In an attempt to embody this practical emphasis, I’ve compiled a series of brief interviews with a handful of men. I hope these interviews will provide a helpful overview of what family worship looks life in their families and an example for those seeking to engage their family in worship. This series aims not to provide you with the why of family worship, but the how in order to encourage you to start, or persevere, in leading your own family. We hope that you will glean some ideas that you can transfer to your own family context, and that it will ultimately help your family behold and worship Christ all the days of their lives. — Chance Faulkner
Clint Humfrey is the lead Pastor of Calvary Grace Church in Calgary and a Council Member for TGC Canada. He and his wife, Christel, have been married for 16 years, and together they have three sons, ages 8, 10, and 12.
When did you first start doing family worship?
Our family worship is more akin to something like Luther’s “table talk.” By table talk, I mean intentional discussions about how our lives relate to God, the Bible, and our hearts. It began with my wife and I before we had kids. And then as our sons got older we would add more intentional elements. So our table talk really began when my wife and I got married!
What does it look like in your home
Our calendar is inflating as our sons get older.
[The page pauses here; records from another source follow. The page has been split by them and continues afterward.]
K2TiBr4I2 (space group C2/m) was studied in r2SCAN meta-GGA (remark: doubtful), where its hole conductivity effective mass (directional harmonic mean) equals 1.332 m0. Within r2SCAN+D3(BJ), RbPaF6 (space group Cmme) (at 5 GPa) (remark: doubtful: two programs disagree under rVV10) is found to have a hole conductivity effective mass (directional harmonic mean) of 6.798 m0.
- RuCo4 (I4/m): rVV10+SOC electronic DOS in a window of about ±0.2 eV centered on the Fermi energy 1.437 states/eV per atom, maximum spin magnetic moment on a single atom 0.834 Bohr magnetons, largest magnitude of the atomic orbital moment μL 0.035 Bohr magnetons
- GaIn2P2As (Cm, monoclinic): DFT (r2SCAN) hole effective mass mh* harmonically averaged over directions 0.147 m_0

DFT results

r2SCAN+rVV10 run on C5Me5H adsorbed on bare Cu(111), adsorbed as the whole molecule, 1.14 per square nanometre finished: net Bader charge on the adsorbate = -0.03 e, work function change on adsorption = -1.10 eV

Simulation summary

Within r2SCAN, antiperovskite NSbSr3 (gap: G0W0, wavelength: 193, thickness: 500) is found to have a calculated Kane energy at the minimum direct band gap of 0.46 eV.

Within r2SCAN, zircon-type LuVO4 [I41/amd] (gap: HSE06, wavelength: 589, thickness: 500) is found to have a calculated Kane energy at the minimum direct band gap of 0.00 eV.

Simulation summary

With MACE-MPA-0 (machine-learned potential), we obtain for InGa2AlO6 (space group R3, No. 146) ([1-100] axis strained uniaxially by +1.5%) an elastic strain energy of 1.684 meV/atom and a uniaxial stress (tension positive) of 3.429 GPa.

With DFT-r2SCAN, we obtain for GeSi2O6 (space group C2, No. 5) ((001) in-plane biaxial strain of -0.5%) a calculated band gap of 5.53 eV.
{"compound": "wurtzite AlAs", "space_group": "P63mc", "method": "PBEsol", "cell volume per atom [Å^3/atom]": 22.8, "experimental value": "AlAs (F-43m): volume = 22.67 Å³/atom (diffraction)"}
{"compound": "ScGaAlN3", "space_group": "I4mm, tetragonal", "system": "-1% isotropic strain within the (001) plane", "method": "PBE", "computed E_gap [eV]": 0.79}
{"compound": "Rb2Ni3TiF12", "space_group": "R-3m, rhombohedral", "method": "PBE+U", "net magnetization [Bohr magnetons per atom]": 0.11}
{"compound": "FeCoPtNi", "space_group": "Pm, monoclinic", "system": "-2.25% [100] uniaxial strain, lateral dimensions fixed", "method": "r²SCAN", "computed E_gap [eV]": 0.00}
{"compound": "InGa2Al3N6", "space_group": "P3m1, trigonal", "system": "-1.6% isotropic strain within the (10-10) plane", "method": "PBE", "remark": "without LO-TO splitting", "highest Γ-point phonon frequency [1/cm]": 820}
{"compound": "β-cristobalite SiO2", "space_group": "I-42d", "system": "-0.5% biaxial strain in the (001) plane", "method": "non-SCC DFTB (tight binding)", "E_strained − E_unstrained [meV atom⁻¹]": 0.085, "avg. in-plane stress (+ = tension) [GPa]": -0.188}
{"compound": "CrFeZnAl", "space_group": "P4mm, tetragonal", "method": "SevenNet-0 (machine-learned potential)", "formation energy [eV atom⁻¹]": -0.07}
{"compound": "W3Ag", "space_group": "R-3m, rhombohedral", "method": "LDA (VWN)", "computed E_gap [eV]": 0.00}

So it can be difficult to have the evening meal together every night, but that is what we aim for. Our intentional table talk happens every night of the week unless we are eating out, though we still pray in the same way, even at a restaurant. Before we eat, I will pray or will ask my wife to pray or ask one of my sons to pray, giving thanks for the food. Sometimes I will give some guidance to the boys for things to pray for as well as the meal.
After we have reviewed our day, or news items, or other events in our lives, I will make a decision to connect one of those items to a point of doctrine, or some type of recognition of God’s sovereignty, creation, and the goodness of the gospel. Sometimes it can get a little silly. My kids tease me about turning everything into a theology lesson. But it’s intentional.
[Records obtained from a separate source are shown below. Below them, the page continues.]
compound; symmetry; system; theory; remark; result; measured
InBi₂Te₄; Pbam; -; PBEsol; -; ΔH_f -0.14 eV atom⁻¹; -
Au; Cmcm; -; HSE06; doubtful; calculated band-gap energy 0.00 eV; Au (Fm-3m): band gap 0 eV (a metal, no gap)
Fe2MnPd; Fm-3m; at 15 GPa; PBEsol; doubtful; net magnetization 1.79 μ_B/atom; -
SrZn₂Sb₂; P3̄m1; uniaxially strained by +1.2% along [11̄00]; PBEsol; -; cell volume per atom 26.6 Å³/atom; unstrained SrZn2Sb2 (P-3m1): volume 27.06 Å³/atom (diffraction)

First-principles data

ZrTiPtSe6 (R3) / rev-vdW-DF2 (remark: doubtful: the gap is so narrow that the bands may be inverted) / harmonic mean of the directional hole effective masses 0.257 m_0
GdGa2AlO6 (Cm), using the InGa2AlO6 cell parameters / GGA-PBE (remark: doubtful) / harmonic mean of the directional hole effective masses 1.429 m_0
GaAl2BN4 (P3m1) / GGA-PBEsol / harmonic mean of the directional hole effective masses 0.664 m_0 / shear modulus (VRH average) 86.84 GPa / VRH Young's modulus 230.0 GPa / C11 318.4 GPa / C12 198.0 GPa
Na2SrSiS4 (P-42c) / r²SCAN / harmonic mean of the directional hole effective masses 1.342 m_0 / total energy with respect to the I-42m-ordered phase 117.9 meV/atom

DFT results

| crystal | case | functional | remark | result |
|---|---|---|---|---|
| OH-bearing a-InGaZnO4 + 6.9 HF(ads)/nm² in a rearranged geometry | 1.16 nm² cell | r2SCAN+rVV10 | a rebuilt layer, which a real surface needn't reach; one patch of a glass that a learned potential made | pre-modification mean Bader charge, lifted surface O bonded to 1 added H -1.24 e; mean Bader charge after the modification, lifted surface O bonded to 1 H of the added atoms -1.23 e |
| BO* on Al-terminated θ-CuAl2(001) | - | RPBE//rev-vdW-DF2 | the same calculation in rev-vdW-DF2 missed its lab check | formation energy relative to BH3(g), H2O(g) and H2(g) -1.34 eV |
compound	functional	remark	work function [eV]
Cu(100) with Ni in a quarter of its top layer	r2SCAN+rVV10	the added element's arrangement is assumed	4.73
[r²SCAN] tetragonal PtLaSiN (#129) (remark: metallic, and in good metals electrons carry most of the heat): electron thermal conductivity k_e at room temperature (WF law) = 20 W/m·K, Pugh's ratio B/G = 2.45, speed of sound (longitudinal) = 5.05 km s⁻¹, transverse speed of sound = 2.60 km s⁻¹, mean acoustic wave velocity = 2.91 km s⁻¹, Debye temperature = 338 K, κ_min = 0.87 W/m·K
[r²SCAN+U] cubic PuCs2I6 (#225): occupied I 5p band centre relative to the VBM = -1.20 eV
[r²SCAN] monoclinic GaZnBaF7 (#14): shortest Ga–F bond length = 1.86 Å, shortest Zn–F bond length = 1.99 Å, shortest Ba–F bond length = 2.60 Å
[r²SCAN] tetragonal ZnPt5Fe4 (#123): small-sphere absorption in water over the 400–700 nm range = 13 μm²/μm³, small-sphere absorption in water over the 700–1350 nm range = 5.6 μm²/μm³
[r²SCAN+U] tetragonal CoCuYRaO5 (#129): number of electrons in occupied 2p states per O atom = 5.1, occupied O 2p band centre relative to the VBM = -2.50 eV
[r²SCAN+rVV10] orthorhombic CuAg2BrCl2 (#36): shortest Cu–Cl bond length = 2.28 Å, shortest Cu–Br bond length = 2.40 Å, shortest Ag–Cl bond length = 2.59 Å
[r²SCAN] orthorhombic ZrGaCuSe3 (#63): mass per unit volume = 5.78 g/cc
[r²SCAN] RbCuCdF6 (Imma): magnetic moment per atom = 0.0 μ_B/atom
[r²SCAN] MoFe2B (Cmcm): mean atoms-in-molecules (AIM) charge on Mo = 0.63 e, mean atoms-in-molecules (AIM) charge on Fe = 0.12 e, mean atoms-in-molecules (AIM) charge on B = -0.88 e
[r²SCAN] tetragonal Ga2PtNiLa (#129): computed energy gap including spin-orbit interaction = 0.00 eV
[r²SCAN] HfZr2Zn6 (P6/mmm): V_zz at the Hf nucleus = -29.5 ×10²¹ V/m², quadrupole asymmetry parameter for hafnium = 0.00, abs(C_Q) for Hf = 2402 MHz, highest NQR transition frequency for Hf = 515 MHz, V_zz at the Zr nucleus = -11.9 ×10²¹ V/m², quadrupole asymmetry parameter for zirconium = 0.00
[r²SCAN shifted to the HSE06 gap] monoclinic CdCu2SiTeS3 (#8): static refractive index n(0) = 2.67, high-frequency dielectric constant ε_∞ = 7.11, refractive index at a wavelength of 589 nm = 2.94, Δn (long-wavelength limit) = 0.104, optical birefringence at 589 nm = 0.179, direct absorption onset at α = 1 μm⁻¹ = 1.92 eV
[r²SCAN] LaY2PuS4 (P2/m): magnitude of the Pu spin magnetic moment with spin-orbit coupling = 4.91 μB
[r²SCAN] hexagonal Ga3IrCa2 (#194): real part of the dielectric function at 633 nm = 6.4, imaginary part of the dielectric function at 633 nm = 20
[r²SCAN] orthorhombic MgTeO4 (#30): VB1–VB2 splitting = 0.05 eV
[r²SCAN] orthorhombic VHgS2 (#26): largest spin magnetic moment in an atom-centered sphere = 0.91 μB, stabilization energy of the best altermagnetic state over the best competing magnetic state = -40 meV per magnetic atom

| Crystal | Symmetry | Case | Method | Remark | Result | lab value |
|---|---|---|---|---|---|---|
| PdF2-type NiF2 | - | parallel spins | OFR2 | - | largest spin moment on one atom 1.725 μB | NiF2 (rutile, P42/mnm): ordered moment 2 μB (for Ni) |
| LaFeC2 | Cc, no. 9 | - | HISS | - | largest spin moment on one atom 1.988 μB | - |
| MnGa2Se4 | I-4 | -0.5% uniaxial strain along [001] | WC | - | largest spin moment on one atom 4.192 μB | unstrained MnGa2Se4 (I-4): ordered moment 4.8 μB (for Mn, neutron powder diffraction at 4.2 and 3 K) |
| K2BaIrO4 | I-4m2, no. 119 | +1% biaxial strain parallel to (001) | M06-SX | - | largest spin moment on one atom 1.841 μB | - |
| Ac2CrAlO6 | P4/mmm, no. 123 | - | M05-2X | not the ground state | largest spin moment on one atom 2.823 μB | - |
| Rb2CrCl2Br2 | I4/mmm, no. 139 | magnetic moments reversed on every other (101) plane | HSE | - | largest spin moment on one atom 3.673 μB | - |
| RbCrSe2 | R-3m, no. 166 | constrained to the CsCrSe2 lattice | HSE | - | largest spin moment on one atom 3.204 μB | - |
| Na2LiFeH6 | P-3m1, no. 164 | magnetic ordering: UUD | GGA-PBEsol | - | largest spin moment on one atom 1.094 μB; energy relative to the parallel start 2.384 meV per Fe atom | - |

Simulation summary

formula	symmetry	case	functional	remark	result	experimental value
Zn₂YLaAs₂O₂	P2₁/m	2 + 2 superlattice	SevenNet-l3i5 (machine-learned potential)	-	volume 18.6 Å³/atom	-
GaAl₄Co₄Ge	P3̄m1	1 + 1 superlattice	SevenNet-l3i5 (machine-learned potential)	-	energy of formation -0.49 eV/atom	-
ordered Hf₀.₅Zr₀.₅S₀.₅Se₁.₅	Pm	-	r2SCAN+D3(BJ)	-	hole mass (harmonic mean over directions) 0.355 m_e; median energy of the optical transitions 3.638 eV	-
MnWTi	I4mm	-	optB86b-vdW	-	volume 14.0 Å³/atom	-
ScRbS₂	R3m	-	DFT-PBEsol	doubtful	hole mass (harmonic mean over directions) 0.536 m_e	-
B2 Mo₀.₅W₀.₅	-	1 + 1 superlattice	EAM (force field)	-	bulk modulus 295 GPa	-
Ag₂SiSTe₂	Cmc2₁	-	DFT-PBEsol	-	mean electron mass 0.11 m_e	-
Pt3Rh3Mg4In2	P4/mmm	1 + 1 superlattice	r2SCAN+D3(BJ)-ATM	doubtful	density of states within about 0.4 eV of the Fermi level 0.246 states/eV per atom	-
ordered Si₀.₅Sn₀.₂₅Ge₀.₂₅	P4̄m2	1 + 1 superlattice	DFT (r2SCAN)	-	elastic Debye temperature 394.1 K	-
PtIrCaGe₂	P4/nmm	-	hybrid DFT (HSE06)	-	computed band gap 0.00 eV	-
Pb2SeS	P4/nmm	2 + 2 superlattice	hybrid DFT (HSE06)	-	volume 28.0 Å³/atom	-
MnP-type PdGe	Pnma	-	PET-OMat-S (machine-learned potential)	-	volume 16.6 Å³/atom	volume = 15.75 Å³/atom (diffraction)
Hf₂ScP	Cmcm	-	MS0	-	density of states within about 0.4 eV of the Fermi level 0.771 states/eV per atom	-
AlNb₆Sb	Pm3̄	1 + 1 superlattice	DFT (r2SCAN)	-	density 8.178 g/cm³; mean distance to the nearest neighbour 2.643 Å; lattice constant a 5.234 Å; mean distance from Al to its 12 nearest neighbours 2.911 Å; mean distance from Sb to its 12 nearest neighbours 2.941 Å	-
ordered EuZn₂Si₁.₅Ge₀.₅	Amm2	-	DFT-PBEsol	-	lattice constant a 5.887 Å; lattice constant b 5.890 Å; lattice constant c 10.27 Å; density 6.739 g/cm³; mean distance to the nearest neighbour 2.573 Å; mean distance from Eu to its 16 nearest neighbours 3.240 Å	-
AlCoRuTa	F4̄3m	-	DFT (r2SCAN)	-	density of states within about 0.4 eV of the Fermi level 0.341 states/eV per atom; spin polarisation near the Fermi level 96.43 %; largest spin moment on one atom 1.156 μB	-
AgYTe₂	P3̄m1	-	hybrid DFT (HSE06)	-	energy of formation -1.12 eV/atom	-
FePrGe₃	I4mm	-	DFT-PBEsol	-	net moment 0.34 μB/atom	-
Rh6IrPt	P4/nmm	2 + 2 superlattice	DFT (r2SCAN)	-	computed band gap 0.00 eV	-
HgAuAgLi₂Hf	Pm	1 + 1 superlattice	HISS	-	computed band gap 0.00 eV	-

Then before we clear our plates, I will take the Bible (or the Bible on my phone) and the New City Catechism (or the app), and will share a key verse, a short Bible story, a proverb or a psalm. The text may be connected to our table talk discussion, or it will be from the catechism question or section of Scripture I’m working through with them that week.
Now that my sons are old enough to read well, I will often get them to do the reading. I rotate the reading and the praying so that each of them is engaged regularly.
We will go round the table attempting to memorize the catechism answers. I will read out the question and the answer, and then check each of us to see if our recitation is correct. Everyone is quick to correct, so we are competing a little bit and laughing a lot.
I will test the boys a bit to see if they understand the theology behind the catechism or Bible verse. This will be a time for them to ask those stumping questions. My wife and I will do our best to offer clarity to those questions, but they can be hard sometimes.
Then it depends on how things are going, but if the theological knots to untie are few, we might sing a line or two of a hymn from Hymns of Grace. If we don’t sing a hymn, sometimes we will play a hymn or Christian worship song on a phone while we do the dishes. Then the spontaneous singing adds to our doing. From the clean-up hymn, we can move to sing Johnny Cash, Marty Robbins or some other cowboy song.
Our style is much more table talk than some approaches to family worship, but we have found that a little bit, with regularity, has paid dividends.
Normally it is about ten minutes at the end of a meal. It can be abbreviated if we are in a rush to go somewhere. Sometimes it is longer when we are talking through something specific and drawing out the spiritual applications.
Advice for those starting out?
I suggest four things:
1) Start small.
2) Value consistency more than sophistication. It doesn’t need to be an exhaustive seminary class every time.
3) Trust the Bible. A simple, succinct meditation from Scripture offered in sincerity may bear more fruit if it happens daily.
4) If you’re stumped, use a tool like the New City Catechism that has both the Bible and the good theology.